* EXERCISE AIM *
Below are entries; copy exactly the lines from the one with "Calculations on Cr2Mo2Te5" through the one with "Calculations on Ir3Co8FeB4", both included, and leave out the rest.

* ENTRIES PROVIDED *

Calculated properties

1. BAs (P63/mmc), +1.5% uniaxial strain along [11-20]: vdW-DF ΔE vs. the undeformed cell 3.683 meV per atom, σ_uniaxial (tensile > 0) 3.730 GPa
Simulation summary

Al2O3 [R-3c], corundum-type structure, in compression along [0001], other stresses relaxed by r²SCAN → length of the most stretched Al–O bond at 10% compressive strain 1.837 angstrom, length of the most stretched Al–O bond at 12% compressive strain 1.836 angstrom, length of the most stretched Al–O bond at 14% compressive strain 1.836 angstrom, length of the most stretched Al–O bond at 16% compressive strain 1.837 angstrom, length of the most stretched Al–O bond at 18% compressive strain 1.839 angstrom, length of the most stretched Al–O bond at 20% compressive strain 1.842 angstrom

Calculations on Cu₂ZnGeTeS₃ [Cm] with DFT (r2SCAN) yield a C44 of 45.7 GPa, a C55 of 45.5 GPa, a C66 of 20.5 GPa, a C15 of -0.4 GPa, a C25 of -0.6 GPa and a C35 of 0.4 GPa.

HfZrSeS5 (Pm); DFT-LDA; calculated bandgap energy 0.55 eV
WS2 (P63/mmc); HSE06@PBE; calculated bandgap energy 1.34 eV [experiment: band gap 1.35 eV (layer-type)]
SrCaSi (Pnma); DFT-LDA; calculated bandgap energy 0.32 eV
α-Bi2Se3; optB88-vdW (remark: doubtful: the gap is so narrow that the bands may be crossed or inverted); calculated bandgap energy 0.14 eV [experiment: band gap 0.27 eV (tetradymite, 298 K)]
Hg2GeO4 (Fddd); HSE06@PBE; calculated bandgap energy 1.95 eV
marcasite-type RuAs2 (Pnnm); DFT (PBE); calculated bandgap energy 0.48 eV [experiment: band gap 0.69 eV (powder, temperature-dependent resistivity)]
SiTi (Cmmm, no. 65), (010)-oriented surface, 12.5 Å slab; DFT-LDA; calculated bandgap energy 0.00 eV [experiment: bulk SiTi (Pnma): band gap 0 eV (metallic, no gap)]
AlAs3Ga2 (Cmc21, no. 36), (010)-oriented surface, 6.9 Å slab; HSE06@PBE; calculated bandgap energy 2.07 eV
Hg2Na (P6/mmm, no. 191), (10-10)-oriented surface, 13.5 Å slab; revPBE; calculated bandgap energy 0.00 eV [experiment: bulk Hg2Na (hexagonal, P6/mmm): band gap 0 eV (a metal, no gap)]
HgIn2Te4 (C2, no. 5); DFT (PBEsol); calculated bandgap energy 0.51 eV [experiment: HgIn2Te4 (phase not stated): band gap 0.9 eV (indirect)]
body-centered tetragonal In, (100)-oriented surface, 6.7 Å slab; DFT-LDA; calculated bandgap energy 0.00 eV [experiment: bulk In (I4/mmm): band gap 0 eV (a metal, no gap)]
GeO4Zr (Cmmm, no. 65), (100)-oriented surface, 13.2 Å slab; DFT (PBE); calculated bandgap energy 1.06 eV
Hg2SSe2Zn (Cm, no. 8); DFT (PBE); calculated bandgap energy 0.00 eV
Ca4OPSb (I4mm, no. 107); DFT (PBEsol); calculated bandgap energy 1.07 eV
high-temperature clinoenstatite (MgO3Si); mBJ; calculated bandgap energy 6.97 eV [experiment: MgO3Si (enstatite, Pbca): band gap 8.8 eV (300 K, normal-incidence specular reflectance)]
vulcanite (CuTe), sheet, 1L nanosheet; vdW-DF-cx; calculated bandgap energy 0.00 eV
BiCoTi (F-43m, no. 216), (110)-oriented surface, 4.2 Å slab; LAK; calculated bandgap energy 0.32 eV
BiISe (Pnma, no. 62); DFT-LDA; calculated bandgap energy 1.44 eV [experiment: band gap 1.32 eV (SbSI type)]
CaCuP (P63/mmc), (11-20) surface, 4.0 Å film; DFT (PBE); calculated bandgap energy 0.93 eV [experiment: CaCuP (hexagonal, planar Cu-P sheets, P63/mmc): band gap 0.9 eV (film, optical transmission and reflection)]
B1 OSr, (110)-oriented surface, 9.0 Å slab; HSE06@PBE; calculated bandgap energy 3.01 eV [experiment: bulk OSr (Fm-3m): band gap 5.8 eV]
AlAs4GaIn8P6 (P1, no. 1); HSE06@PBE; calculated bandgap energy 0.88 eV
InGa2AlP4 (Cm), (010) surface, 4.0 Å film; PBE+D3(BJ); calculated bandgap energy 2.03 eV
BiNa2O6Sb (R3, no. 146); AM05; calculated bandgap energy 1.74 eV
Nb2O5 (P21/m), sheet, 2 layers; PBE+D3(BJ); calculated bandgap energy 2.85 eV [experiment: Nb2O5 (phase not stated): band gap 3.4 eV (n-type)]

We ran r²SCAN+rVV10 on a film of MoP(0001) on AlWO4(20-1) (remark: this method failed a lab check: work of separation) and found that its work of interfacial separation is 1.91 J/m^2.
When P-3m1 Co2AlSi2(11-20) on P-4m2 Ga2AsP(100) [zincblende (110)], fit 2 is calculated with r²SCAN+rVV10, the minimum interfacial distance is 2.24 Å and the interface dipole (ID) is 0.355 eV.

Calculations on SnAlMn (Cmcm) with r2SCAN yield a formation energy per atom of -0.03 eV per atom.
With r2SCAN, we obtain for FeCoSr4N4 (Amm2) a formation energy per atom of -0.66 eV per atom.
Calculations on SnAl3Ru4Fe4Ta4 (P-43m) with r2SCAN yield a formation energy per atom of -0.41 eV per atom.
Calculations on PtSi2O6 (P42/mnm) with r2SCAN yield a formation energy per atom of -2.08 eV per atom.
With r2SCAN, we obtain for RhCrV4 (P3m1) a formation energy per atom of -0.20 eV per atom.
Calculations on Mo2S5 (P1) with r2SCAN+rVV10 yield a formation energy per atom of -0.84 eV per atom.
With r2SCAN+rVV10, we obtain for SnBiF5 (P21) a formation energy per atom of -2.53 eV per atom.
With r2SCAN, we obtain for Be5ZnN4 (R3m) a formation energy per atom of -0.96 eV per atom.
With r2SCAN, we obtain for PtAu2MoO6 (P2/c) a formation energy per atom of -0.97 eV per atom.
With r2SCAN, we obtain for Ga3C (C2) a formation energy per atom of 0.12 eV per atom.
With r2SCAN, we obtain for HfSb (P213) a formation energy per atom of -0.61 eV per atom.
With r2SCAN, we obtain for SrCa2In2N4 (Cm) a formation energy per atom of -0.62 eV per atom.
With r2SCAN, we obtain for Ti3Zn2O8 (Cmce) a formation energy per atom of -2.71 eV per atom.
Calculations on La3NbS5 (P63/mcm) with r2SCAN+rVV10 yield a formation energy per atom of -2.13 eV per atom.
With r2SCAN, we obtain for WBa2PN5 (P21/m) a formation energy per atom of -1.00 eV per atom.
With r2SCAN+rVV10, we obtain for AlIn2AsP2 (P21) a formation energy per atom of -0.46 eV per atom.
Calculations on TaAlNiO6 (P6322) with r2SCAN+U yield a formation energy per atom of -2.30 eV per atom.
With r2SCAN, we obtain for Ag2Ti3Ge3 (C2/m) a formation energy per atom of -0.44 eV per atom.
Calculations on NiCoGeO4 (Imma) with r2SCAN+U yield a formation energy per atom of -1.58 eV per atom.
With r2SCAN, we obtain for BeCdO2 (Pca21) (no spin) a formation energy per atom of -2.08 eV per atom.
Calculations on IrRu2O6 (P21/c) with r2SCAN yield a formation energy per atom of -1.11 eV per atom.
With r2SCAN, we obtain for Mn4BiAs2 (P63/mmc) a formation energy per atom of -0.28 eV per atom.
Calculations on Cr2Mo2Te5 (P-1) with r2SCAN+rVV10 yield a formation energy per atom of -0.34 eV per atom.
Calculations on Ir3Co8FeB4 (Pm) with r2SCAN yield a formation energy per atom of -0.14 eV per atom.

---

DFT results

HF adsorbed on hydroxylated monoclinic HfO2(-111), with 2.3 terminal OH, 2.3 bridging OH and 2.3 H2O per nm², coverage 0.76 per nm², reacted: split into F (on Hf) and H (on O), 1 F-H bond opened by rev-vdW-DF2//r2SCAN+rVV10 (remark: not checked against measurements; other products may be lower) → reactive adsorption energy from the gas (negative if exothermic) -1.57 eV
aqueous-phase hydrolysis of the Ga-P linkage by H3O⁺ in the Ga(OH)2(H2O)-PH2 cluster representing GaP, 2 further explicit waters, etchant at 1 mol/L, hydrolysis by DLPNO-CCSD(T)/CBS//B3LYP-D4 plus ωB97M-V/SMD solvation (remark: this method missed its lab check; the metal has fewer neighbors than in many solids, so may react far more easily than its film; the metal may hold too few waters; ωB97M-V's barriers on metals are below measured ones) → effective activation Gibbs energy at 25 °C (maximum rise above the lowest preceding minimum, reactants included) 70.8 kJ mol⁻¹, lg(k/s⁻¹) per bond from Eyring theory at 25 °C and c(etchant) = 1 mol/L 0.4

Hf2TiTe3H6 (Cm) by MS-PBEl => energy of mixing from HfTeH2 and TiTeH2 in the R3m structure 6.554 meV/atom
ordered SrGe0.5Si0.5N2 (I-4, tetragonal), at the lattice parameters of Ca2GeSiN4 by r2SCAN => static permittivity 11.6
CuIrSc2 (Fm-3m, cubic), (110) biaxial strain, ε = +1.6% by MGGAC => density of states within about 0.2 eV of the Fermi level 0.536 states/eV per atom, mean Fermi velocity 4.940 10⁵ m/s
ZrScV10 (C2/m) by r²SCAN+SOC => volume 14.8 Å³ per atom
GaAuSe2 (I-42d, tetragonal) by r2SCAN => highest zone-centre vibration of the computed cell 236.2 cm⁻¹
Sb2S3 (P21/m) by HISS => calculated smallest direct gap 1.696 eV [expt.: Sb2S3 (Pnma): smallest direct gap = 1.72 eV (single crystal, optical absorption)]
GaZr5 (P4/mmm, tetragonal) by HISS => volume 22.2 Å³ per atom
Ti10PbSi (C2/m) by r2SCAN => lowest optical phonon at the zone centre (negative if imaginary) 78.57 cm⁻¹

* TASK ANSWER *
Calculations on Cr2Mo2Te5 (P-1) with r2SCAN+rVV10 yield a formation energy per atom of -0.34 eV per atom.
Calculations on Ir3Co8FeB4 (Pm) with r2SCAN yield a formation energy per atom of -0.14 eV per atom.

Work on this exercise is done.